Leigh Mathews Leigh Mathews. Image: Getty Images

How do you rate the three great Hawthorn full forwards – Hudson, Dunstall and Franklin? 

They’re all magnificent goal kickers. Peter Hudson as a goal kicker probably had no peer. But Dunstall, his ability to chase and pressure-out the forward line, I think elevated him to be the best of the full forwards in my time of watching, and the most valuable. He kicked the goals, but he also maintained that defensive pressure. Not many of the others can do both. Hudson just had an enormous gift for getting the footy. Franklin’s a physical freak. He’s probably the player I most enjoy going to watch. What he can do for a bloke over 198cm, almost ruckman height, his manoeuvrability and his ball skills and his stamina, he’s genuinely the physical freak.

You’ve been involved in three very different clubs at different points in their histories. Were they very different cultures? Is there something of that culture that endures over time? 

I heard a definition of culture – it’s what you do if no one tells you what to do. Culture changes with people and I’m not a great believer that a club has a certain culture over the generations. You have a certain culture when a certain group of people are there and when those people are no longer there, usually the culture changes as well. One of the things that was a little bit different with the Brisbane Lions, being a new club and not being there for generations, we didn’t have a powerful past player lobby. Sometimes they aren’t terribly helpful.

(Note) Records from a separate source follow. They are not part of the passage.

Compound, Space group, System, Theory, Remark, Theoretical E_gap [eV], measured
GaNdSrO4, Aem2, -, HSE06, 4f levels left out, 5.1, -
BiAl2Sb, Pmc21, -, r²SCAN, -, 0.9, -
GeSi15C16, P3m1, -, HSE06+D3, -, 2.8, -
NbCuRb2Te4, Fddd, -, DD-r2SCANH with spin-orbit coupling, -, 1.5, -
Sn3Sc4O12, P-1, -, DD-r2SCANH with spin-orbit coupling, -, 5.8, -
Al3CuPN5, P-421m, -, r²SCAN, -, 1.9, -
Lu2BaTe4, R-3m, -, G0W0 with spin-orbit coupling, -, 1.5, -
RbLuO2, P63/mmc, -, HSE06, -, 5.3, -
beryllium silicon nitride (BeSiN2), Pna21, start: r²SCAN, GW (G0W0@r2SCAN), -, 6.4, -
ZnSBr2, C2, -, HSE06, -, 3.5, -
BaAl2O7B2, P21/m, -, HSE06, -, 6.2, BaAl2O7B2 (R32): optical gap = 6.19 eV
Zn2SrN2, Pnma, -, HSE06, -, 1.7, Zn2SrN2 (P-3m1): band gap = 1.6 eV (powder)
Be4TiN4, C2/c, -, HSE06, -, 2.2, -
La3TaSe3S4, P63, -, HSE06, -, 2.0, -
Ga2MgGeP4, Pc, -, HSE06, -, 1.7, -
BiCaO2Cl, P21/m, -, HSE06, -, 4.6, -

Q: What does OFR2 give for Sr4Pb4S4TeSe3 (space group R3m)?
A: The electron effective mass is 0.26 m_e.

Q: What does PBEsol give for Cd3Hg2S3Te2 (space group Cm, No. 8)?
A: The calculated E_gap is 0.00 eV.

Q: What does PBEsol give for Ge substituting for Si (site 2 of 2) in BaSi2 (space group C2/m) (1 in 16) (remark: doubtful: the average over energy may be far from the value at the Fermi level itself, and can even change the other way)?
A: The density of states within about 0.4 eV of the Fermi energy is 0.417 states/eV per atom.

Q: What does OFR2 give for In2Zn4Zr3 (space group C2/m, No. 12) (remark: doubtful: it includes the strain energy of another functional's geometry)?
A: The formation energy from the elements is -0.33 eV atom⁻¹.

First-principles data

a (11-23)-oriented hexagonal ZrTiVMn3 surface (P6_3mc) (spin-paired calculation) was studied in GGA-PBEsol, where its surface energy σ equals 2.99 J/m^2.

First-principles data

Q: What does GW (G0W0@r²SCAN) give for a (10-10)-oriented film of CsBr (thickness ≈ 13 Å, Tl substituted for the outermost Cs)?
A: The calculated direct gap E<sub>g</sub>,dir is 6.356 eV.

Task: estimate the DFT-r2SCAN result for Al substituting for Ge (site 2 of 5) in Ge5Si (P21) (1 in 20).
Answer: substitution energy 0.4 eV

Task: estimate the DFT-HSE06 result for an ultrathin sheet of monoclinic WSnS<sub>4</sub> (Cm, monoclinic) (1L).
Answer: DOS within ~0.2 eV of E<sub>F</sub> 0.196 states/eV per atom

Q: What does DFT-PBEsol give for oxygen replacing carbon (O<sub>C</sub>) (next to 6 Zr) in trigonal Hf<sub>3</sub>Zr<sub>3</sub>C<sub>2</sub>N<sub>4</sub> (P3m1, trigonal) (substituted fraction x = 1/6)?
A: The DOS within ~0.4 eV of E<sub>F</sub> is 0.266 states/eV per atom.

Q: What does r²SCAN+D3(BJ)-ATM give for Mg substituting for Sn in NiAs-type SnCu (P63/mmc) (1 in 16)?
A: The substitution energy is -0.1 eV.

Task: estimate the MACE-MPA-0 (machine-learned potential) result for monoclinic Cd<sub>2</sub>OS (010) (Cm, monoclinic) (slab thickness = 7.7 Å).
Answer: surface energy γ 0.4 J/m^2

Q: What does MACE-MPA-0 (machine-learned potential) give for monoclinic Ba<sub>2</sub>ZnAsSb (P2<sub>1</sub>/m, monoclinic)?
A: The ΔE<sub>f</sub> is -0.9 eV per atom.

Q: What does DFT-r2SCAN give for trigonal Zr<sub>6</sub>RuTe<sub>2</sub> (P31m, trigonal)?
A: The DOS within ~0.4 eV of E<sub>F</sub> is 0.735 states/eV per atom.

Task: estimate the HSEsol result for orthorhombic VMo<sub>11</sub> (Immm, orthorhombic).
Answer: calculated bandgap 0.0 eV

Task: estimate the DFT-r2SCAN result for zirconium replacing yttrium (Zr<sub>Y</sub>) in orthorhombic YFeIn<sub>5</sub> (Pmmm, orthorhombic) (substituted fraction x = 1/4).
Answer: DOS within ~0.4 eV of E<sub>F</sub> 0.385 states/eV per atom, net spin magnetization integrated over the cell 0.001 μ_B and largest atomic spin magnetic moment 2.580 μ_B

Q: What does DFT-HSE06 give for a neutral Cu interstitial in CsKMg2Sb2 (P4mm) (24-atom cell)?
A: The calculated max. energy gap near E<sub>F</sub> is 0.905 eV, the calculated energy separation between the highest filled and lowest empty states is 0.183 eV, the net spin magnetization integrated over the cell is 1 μ_B and the largest atomic spin magnetic moment is 0.120 μ_B.

Q: What does BLYP give for β-FeB (001) (slab thickness = 7.9 Å)?
A: The total magnetic moment per atom is 0.8 μB per atom.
Simulation summary

HSE06 gives Ca3Gd4O9 (space group R3, No. 146) a computed widest gap near the Fermi level of 4.978 eV, a computed gap between filled and empty levels of 4.978 eV and a largest spin moment on one atom of 6.923 μB.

First-principles data

Hf₂TiS₆ (space group P3̄m1) (+2% biaxial strain in the (0001) plane, other dimensions held) was studied in HSE06+D3, where its lowest optical phonon frequency at Γ (imaginary shown as negative) equals 14.02 cm-1. CdBe₆S₇ (space group R3m) was studied in SevenNet-0 (machine-learned potential), where its second-order elastic constant C44 equals 28.51 GPa, its Poisson's ratio (Voigt–Reuss–Hill average) equals 0.309, its isotropic aggregate VP equals 6.785 km/s, its transverse sound velocity vt of the polycrystalline aggregate equals 3.566 km/s and its ΘD (elastic) equals 473.5 K. Within DFT-PBEsol, Sc₂B₃N₅ (space group I4̄m2) (at 2 GPa) is found to have a lowest optical phonon frequency at Γ (imaginary shown as negative) of -158.6 cm-1. Ga₅N₄As (space group I4̄m2) (on the lattice of Al5N4As) was studied in HSE12s, where its electronic density of states near the Fermi level (within about 0.2 eV) equals 0.051 states/eV per atom. Within r2SCAN+rVV10, GeIBr2 (space group C2/m) (at 6 GPa) is found to have a volume per atom of 28.2 Å3/atom. CdGa₄Sb₄Te (space group R3m) (on the lattice of CdGa4Bi4Te) was studied in SOGGA, where its computed E_gap equals 0.00 eV. In experiments on unstrained CdGa4Sb4Te (alloy, F-43m), the band gap is 0.8 eV (300 K, handbook value). Ag₄TiS₄ (space group I4̄2m) was studied in DFT-PBEsol, where its average high-frequency dielectric constant equals 8.262 and its n∞ (orientational average) equals 2.874. Within PET-OMAD-S+D3(BJ) (machine-learned potential), Al₂SeSBr₂ (space group P1̄) (on the lattice of Al2SeSCl2) (remark: doubtful: it relaxed to a cell whose proportions differ from the given one's by over 8%) is found to have a lowest optical phonon frequency at Γ (imaginary shown as negative) of 44.47 cm-1. La₂YLuO₆ (space group P2₁/c) was studied in DFT-r2SCAN, where its static dielectric constant κ equals 34.9. Within DFT-PBEsol, Ru3AlNi2 (space group P3m1) is found to have a volume per atom of 12.5 Å3/atom. Within DFT-HSE06, Zr₂Ni₂Sn (space group Cmmm) (+1.5% biaxial strain in the (010) plane) (remark: without LO-TO splitting) is found to have an ω_max(Γ) of 244 cm-1. V₂Ir₃Ga (space group P4/mmm) was studied in DFT-PBEsol, where its lowest optical phonon frequency at Γ (imaginary shown as negative) equals 68.05 cm-1. Within PET-OMat-S (machine-learned potential), Co₄GaAl₃ (space group Pmmm) is found to have an E_f of -0.52 eV atom⁻¹. Within rVV10, CoPtSe4 (space group P2/m) (-3% uniaxial strain along [010]) is found to have a volume per atom of 20.0 Å3/atom. Te₂As₂Se (space group R3̄m) was studied in DFT (LDA), where its CBM effective mass equals 0.08 m_e. LuInO₃ (space group P2₁/m) was studied in r2SCAN+D3(BJ), where its lowest optical phonon frequency at Γ (imaginary shown as negative) equals 61.92 cm-1, its average high-frequency dielectric constant equals 3.772 and its n∞ (orientational average) equals 1.942.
## α-nitrogen (Pa-3)
PBEsol+D3(BJ) results
V/N: 23 Å^3/atom

## HfTeH2 (R3m)
vdW-DF-cx results
V/N: 14 Å^3/atom

## chalcopyrite silver gallium telluride
PET-OMat-S (machine-learned potential) results
V/N: 32 Å^3/atom
experimental value: volume 29.51 Å³/atom (diffraction)

## AgCuIn2Te4 (I-4), at p = 4 GPa
PET-OMat-S+D3(BJ) (machine-learned potential) results
V/N: 29 Å^3/atom

## ordered Cd0.5Zn0.5Al0.5In1.5O4 (R3m)
r2SCAN+rVV10 results
V/N: 12 Å^3/atom

## BeCd3S4 (P-43m)
DFT (PBEsol) results
V/N: 22 Å^3/atom

## LaAlGe (lanthanum aluminum germanide) (I4_1md)
r2SCAN+rVV10 results
V/N: 23 Å^3/atom
experimental value: volume 23.23 Å³/atom (diffraction)

## Zn2SnTeSe3 (Cm)
HSE06 hybrid DFT results
V/N: 28 Å^3/atom

## ordered CdTe0.75Se0.25 (P-43m)
DFT (PBEsol) results
V/N: 33 Å^3/atom

## K2Ca2BiAs (P4mm)
DFT-LDA results
V/N: 34 Å^3/atom

## MgScCu4 (F-43m), -2% uniaxial strain along [111]
DFT-LDA results
V/N: 14 Å^3/atom

## LiSnP (R-3m)
SevenNet-0 (machine-learned potential) results
V/N: 21 Å^3/atom

## AgInAu (Ima2)
DFT-LDA results
V/N: 19 Å^3/atom

## In3AlNP3 (Cm)
GFN1-xTB (tight binding) results
V/N: 22 Å^3/atom

## BaCdGa2Al (I-4m2)
PET-MAD-S 1.6 (machine-learned potential) results
V/N: 24 Å^3/atom

## KPF6 (Fm-3m)
DFT-LDA results
V/N: 17 Å^3/atom
experimental value: KPF6 (Pa-3): volume 14.32 Å³/atom (diffraction)

## NaLi2BrI2 (I4/mmm)
r2SCAN meta-GGA results
V/N: 27 Å^3/atom

## CaZrO3 (calcium zirconate) (R3c)
PET-OMAD-S (machine-learned potential) results
V/N: 13 Å^3/atom
experimental value: CaZrO3 (Pm-3m): volume 12.99 Å³/atom (diffraction)

## Zr2AgIn (P4/mmm)
r2SCAN+rVV10 results
V/N: 21 Å^3/atom

## FrBaF3 (R3c)
N12 results
V/N: 25 Å^3/atom

## SrCa2Al (P4mm)
r2SCAN meta-GGA results
V/N: 37 Å^3/atom

## Ag (silver) (Fm-3m)
EAM (force field) results
V/N: 17 Å^3/atom
experimental value: volume 17.06 Å³/atom (diffraction)

## Lu3InS6 (R3)
WC results
V/N: 23 Å^3/atom

## Ga2AlNP2 (P3m1), +2% biaxial strain in the (0001) plane
PBEsol+D3 results
V/N: 18 Å^3/atom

r2SCAN predicts that YNiGa (P6_3/mmc) has a VRH shear modulus G of 33.25 GPa, a VRH Young's modulus of 89.28 GPa, a c11 of 157.9 GPa, a c12 of 101.8 GPa, a c13 of 74.24 GPa and a c33 of 92.44 GPa.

This question’s been asked before, and there are various theories, but why do you think Hawthorn produced so many coaches out of that era in the ‘70s and ‘80s? (At last count there was Parkin, Matthews, Knights, Wallace, Eade, Ayres, Schwab, Judge and Buckenara – all at AFL level at various times).

Particularly with the Allan Jeans-coached players, part of the aftermath of playing in seven grand finals in a row is that you get great reputations, you have a successful era, then a lot of the players have the characteristics to make good coaches as well.

Was there anything passed on through that coaching dynasty – a philosophy of coaching, so to speak?

I look back on my 17 years and I was coached by three men – John Kennedy, David Parkin and Allan Jeans. Now I think they’re all in the Hall of Fame. Incredible … They’re all dual premiership coaches and they’re all icons of the coaching profession, so I’ve never had a bad coach, basically. I was zoned to Hawthorn, so I didn’t have a choice … but I look back and I think we were really lucky we had John Kennedy as our first coach. John’s an incredibly talented man, but seemingly without ego. And I reckon that when we went there, he kind of just convinced you, made you believe that when the crunch comes, the team has to come before the individual. And the individual doesn’t really like that because everybody’s in it for themselves.I reckon that’s almost like a belief system. And I reckon the people who played under John Kennedy believed that and I think that infiltrated through the David Parkins, and Allan Jeans was of the same school. And it’s easy to say, everyone says the words, but John more than anyone lived it, I think. That was a great training for team sport that I got as a 17-year-old when I went to Hawthorn. I always look back on that as one of those subtle things that was probably really valuable.